On Fri, Feb 14, 2020 at 10:59:29PM +0000, brian m. carlson wrote:

> From: brian m. carlson <bk2204@xxxxxxxxxx>
> 
> In some cases, a user will want to use a specific credential helper for
> a wildcard pattern, such as https://*.corp.example.com. Use the urlmatch
> code to match a pattern for a URL to allow this behavior.
> 
> Since we are handling URLs using urlmatch, remove the custom code to
> match URLs, since it is no longer needed.

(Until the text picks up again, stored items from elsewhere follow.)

First-principles data

crystal, space group, case, observed, theory, remark, formation energy [eV/atom]
PbZnSTe, R3m, -, -, MACE-MPA-0 (machine-learned potential), -, -0.37
CdHgTe₂, P4/mmm, -, -, DFT (PBEsol), -, -0.16
NbW, Cmmm, -, -, DFT (PBE), -, -0.05
Zn₂GaAl₃O₈, Cm, -, -, r2SCAN+rVV10, doubtful: it includes the strain energy of another functional's geometry, -2.58
Sc₄GaN₅, Immm, -, -, DFT (PBEsol), -, -1.65
K₂AgSbS₄, Fddd, -, -, DFT (PBE), -, -0.60
CaZnO₂, R3m, "R3m configuration, 38% heteroatomic pairs", -, DFT (PBEsol), -, -2.16
Pt₃Ni₃Ge₂Si, Pm, -, -, DFT (PBE), doubtful: it includes the strain energy of another functional's geometry, -0.41
CoNi2Si6, P-3m1, -, -, AM05, doubtful: it includes the strain energy of another functional's geometry, -0.54
TiTaSi, Pnma, -, -, SCAN, doubtful: it includes the strain energy of another functional's geometry, -0.60
wurtzite gallium(III) nitride, -, -, formation enthalpy -37.7 kcal/mol (N2 equilibrium pressure), MS2, -, -0.44
hexagonal GST-147, P3̄m1, -, "formation enthalpy -135.32 kJ/mol (layered tetradymite-like, 298 K, silver-saturated, extrapolated from 455-505 K, EMF of galvanic cells)", rev-vdW-DF2, -, -0.12
GaB5N3P3, Amm2, -, -, rVV10, -, -0.01
Sb₂GaP₃, P6̄m2, -, -, MACE-MPA-0 (machine-learned potential), -, 0.20
WReSe₂Te₂, P6̄m2, -, -, DFT (PBEsol), doubtful: it includes the strain energy of another functional's geometry, -0.10
scandium aluminate, Imma, -, -, DFT (PBEsol), -, -3.30
MgNiCr₄O₈, F4̄3m, -, -, DFT (PBEsol), doubtful, -1.95
NaMnAs, P4/nmm, -, -, revPBE, -, -0.44
strontium zinc oxide, Pnma, -, -, MACE-MPA-0 (machine-learned potential), -, -2.22
ScGa₂N₃, P3m1, -, -, DFT (PBEsol), doubtful: it includes the strain energy of another functional's geometry, -0.93
Y4P2O3, P-6m2, -, -, r2SCAN meta-GGA, -, -2.70
ErNbMo₄, F4̄3m, -, -, DFT (PBEsol), -, 0.19
TaZr2C2Si, P3m1, -, -, PET-OMat-S (machine-learned potential), -, -0.79
HfZrSn2S4Se4, P3m1, -, -, PET-OMat-S (machine-learned potential), doubtful: it includes the strain energy of another functional's geometry, -0.93
CuSn₂, I4/mmm, -, -, RPBE, -, 0.15
B₄PSb₃, Amm2, -, -, DFT (PBE), -, 0.29
Sr₂ZrNbO₆, P4/mmm, -, -, DFT (PBEsol), -, -3.12
La2YAl3O9, P-3m1, -, -, vdW-DF-C09, doubtful: it includes the strain energy of another functional's geometry, -3.57
half-Heusler MgPtSb, -, -, -, DFT (PBEsol), -, -0.70
K₂ClBr, R3̄m, -, -, TPSS, -, -1.93
CaF2, Pmc21, -, "CaF2 (fluorite, Fm-3m): formation enthalpy -4.2425 eV/atom (298.15 K)", PBE+D3(BJ), -, -4.07
ZrTa₃Si₄, Pmm2, -, -, DFT-LDA, -, -0.36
First-principles data

| Crystal | Space group | System | Method | Remark | Result | experimental value |
|---|---|---|---|---|---|---|
| LiZnPTe4 | I-4 | - | DFT-PBEsol | - | computed band gap 0.37 eV | - |
| ε-lutetium sesquisulfide | - | - | DFT-PBEsol | - | total (electronic + ionic) dielectric constant 16.4 | - |
| Sr₂TiNbO₆ | P4/mmm | - | DFT-PBEsol | - | near-Fermi-level density of states (DOS, window half-width ≈ 0.4 eV) 0.201 states/eV per atom | - |
| Sc₂CS (112̄0) | P3m1 | 5.6 Å film | DFT-PBE | doubtful: it includes the strain energy of another functional's geometry | surface formation energy 0.83 J/m^2 | - |
| Hg (quicksilver) | P6₃/mmc | (112̄0) surface plane, 21.1 Å film | DFT-PBE | - | E_vac − E_F 4.60 eV | Hg (solid, R-3m): work function = 4.49 eV (83 to 234 K, photoelectric threshold) |
| WVS₄ | P6̄m2 | neutral interstitial Li, 24-atom cell | rev-vdW-DF2 | - | total magnetization of the cell 0.001 μB; maximum site-projected spin moment 0.000 μB | - |
| ordered Sn₀.₅Ge₀.₅O₂ (1 0 0) | I4̄m2 | 5.8 Å film | HSE06@PBE | - | electron affinity χ 4.76 eV | - |
| Cu3Sn | P63/mmc | (0001) surface, 6.4 Å film | DFT (LDA) | doubtful: it includes the strain energy of another functional's geometry | surface formation energy 1.34 J/m^2 | - |
| ordered MgSn₀.₂₅Si₀.₇₅N₂ | C2 | neutral Mg vacancy (site 3 of 3), 32-atom cell, from the pure elements | PET-OMat-S (machine-learned potential) | - | E_form 5.92 eV | - |
| ordered Zr₀.₅Ti₀.₅Si | Pmn2₁ | - | DFT-PBEsol | - | cell length a 3.698 Å; b-axis lattice constant 6.696 Å; lattice parameter c 5.137 Å; crystallographic density D_x 5.097 g/cc; avg. NN distance r_NN 2.523 Å; minimum interatomic distance 2.424 Å | - |
| Ga₃AsPN | P2₁ | - | PET-OMat-S (machine-learned potential) | - | K_0 88 GPa | - |
| ordered Mg₀.₂₅Cd₀.₂₅Zn₀.₅S (112̄0) | P3m1 | 5.9 Å film | DFT-PBEsol | - | computed E_g^dir 2.615 eV | - |
| L12 TiPd₃ (1 1 1) | Pm3̄m | 4.5 Å film | DFT-PBEsol | - | surface formation energy 1.86 J/m^2 | - |
| AgAuO | Cmme | neutral Au antisite on the Ag site, 24-atom cell | PBE+D3(BJ) | - | computed widest gap in the density of states around E_F 0.475 eV; computed energy gap between occupied and unoccupied states 0.475 eV | - |
| HfPtSi₂ (0 1 0) | Pmn2₁ | 11.5 Å film | revPBE | - | near-Fermi-level density of states (DOS, window half-width ≈ 0.2 eV) 0.562 states/eV per atom | - |
| Ba3SrF8 | Pm-3m | - | DFT-PBE | doubtful: it includes the strain energy of another functional's geometry | alloy formation enthalpy from the Fm3̄m parent compounds BaF₂ and SrF₂ 11.39 meV/atom | - |
| Zr₆CoInSb | P6̄2m | - | MACE-MPA-0 (machine-learned potential) | - | elastic modulus C44 62.85 GPa; ω_max(Γ) of the simulation cell 211.7 cm^-1 | - |
| ordered Zr₀.₅Ti₀.₅N | C2/m | Zr-site Hf (site 2 of 2), 16.7% Hf | DFT-PBEsol | - | near-Fermi-level density of states (DOS, window half-width ≈ 0.4 eV) 0.393 states/eV per atom | - |
| NaAlSSe | R3m | (11-20) surface, 5.4 Å film | DFT (LDA) | - | avg. NN distance r_NN 2.418 Å; height difference between the highest and lowest nuclei in the film 4.204 Å; minimum interatomic distance 2.209 Å | - |
| YSc₂In₂N₅ (0 1 0) | Immm | 7.0 Å film | DFT-PBE | doubtful: it includes the strain energy of another functional's geometry | surface formation energy 0.82 J/m^2 | - |
| PtNi₃Si₄ | Amm2 | - | DFT-PBEsol | - | near-Fermi-level density of states (DOS, window half-width ≈ 0.4 eV) 0.276 states/eV per atom | - |
| SiGe5C6 | P31m | (10-10) surface, 9.5 Å film | DFT-PBEsol | - | VBM depth below vacuum 4.59 eV | - |
| InB₂Sb₃ | Imm2 | - | DFT-PBE | - | near-Fermi-level density of states (DOS, window half-width ≈ 0.2 eV) 0.107 states/eV per atom | - |
| ZnSnSb2 | I-42d | - | DFT-r2SCAN | - | computed E_g^dir 0.162 eV | band gap = 0.4 eV (chalcopyrite, 298 K) |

First-principles data

Bi2 Mn1 Se2 Te2 [R3m, rhombohedral] by rev-vdW-DF2 -> V/N 29 Å3/atom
DFT results

Ga2LiNaTe4 (space group P-42c)
functional: DFT (PBEsol)
formation energy: -0.52 eV atom⁻¹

Calculated properties

- Fe$_2$Be (I4/mcm): PBE maximum local moment m$_{max}$ 2.12 μB, saturation magnetization 1.58 T, magnitude of the spin polarization at the Fermi level 36 %, E(lowest non-FM order) − E(FM) 105 meV per magnetic atom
DFT results

Compound, Space group, System, Functional, Cell volume per atom [Å³/atom]
HfZr2Ta3N6, "Pmm2, no. 25", -, PBE, 11.3
ordered Mg0.25Zn0.75O, "R3m, no. 160", -1.5% (10-10) biaxial strain, PET-OMAD-S (machine-learned potential), 11.7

I think it's a good idea to unify the matching for these two subsystems
if we can.  Playing devil's advocate for a moment:

 - are there cases that would have matched before that won't now?
   Basic stuff like:

     echo url=https://example.com/foo |
     GIT_TERMINAL_PROMPT=0 git \
       -c credential.https://example.com/foo.helper='!echo >&2 full helper' \
       -c credential.https://example.com/fo.helper='!echo >&2 partial helper' \
       credential fill

   seems to behave the same (we respect only the full match both before
   and after your patch). I wondered if we might run into problems
   matching usernames. But this:

     echo url=https://user@xxxxxxxxxxx/ |
     GIT_TERMINAL_PROMPT=0 git \
       -c credential.https://example.com.helper='!echo >&2 bare helper' \
       -c credential.https://user@xxxxxxxxxxx.helper='!echo >&2 user helper' \
       credential fill

   seems to be behave the same both before and after (it runs both
   helpers). And this:

     echo url=https://example.com/ |
     GIT_TERMINAL_PROMPT=0 git \
       -c credential.https://example.com.helper='!echo >&2 bare helper' \
       -c credential.https://user@xxxxxxxxxxx.helper='!echo >&2 user helper' \
       credential fill

   likewise behaves the same before and after, running only the bare
   helper (I think we _could_ match the user-helper by doing a second
   pass over the config after getting the username from config, from
   another helper, or from the user, but I doubt anybody is clamoring
   for that feature).

   So I think we're OK here, unless you can come up with any more
   obscure case.

 - are there cases that match now that didn't before? Those are a bit
   dangerous become they may mean unexpectedly sharing credentials with
   hosts the user didn't mean to.

   Obviously anything with a "*" in it will behave differently, but I
   think that's OK (i.e,. I doubt anybody wrote "*" in a hostname and
   didn't mean it for it to glob).

   One interesting one is that the credential code currently requires a
   full path match instead of a prefix match. So:

     echo url=https://example.com/foo/bar |
     GIT_TERMINAL_PROMPT=0 git \
       -c credential.https://example.com/foo.helper='!echo >&2 run helper' \
       credential fill

   doesn't currently trigger the helper, but does with your patch. I
   think this is _probably_ OK. I think the existing behavior was done
   to just always err on the side of strictness in matching, with the
   thought that nobody cared that much about path matching anyway (by
   default we ignore the paths completely).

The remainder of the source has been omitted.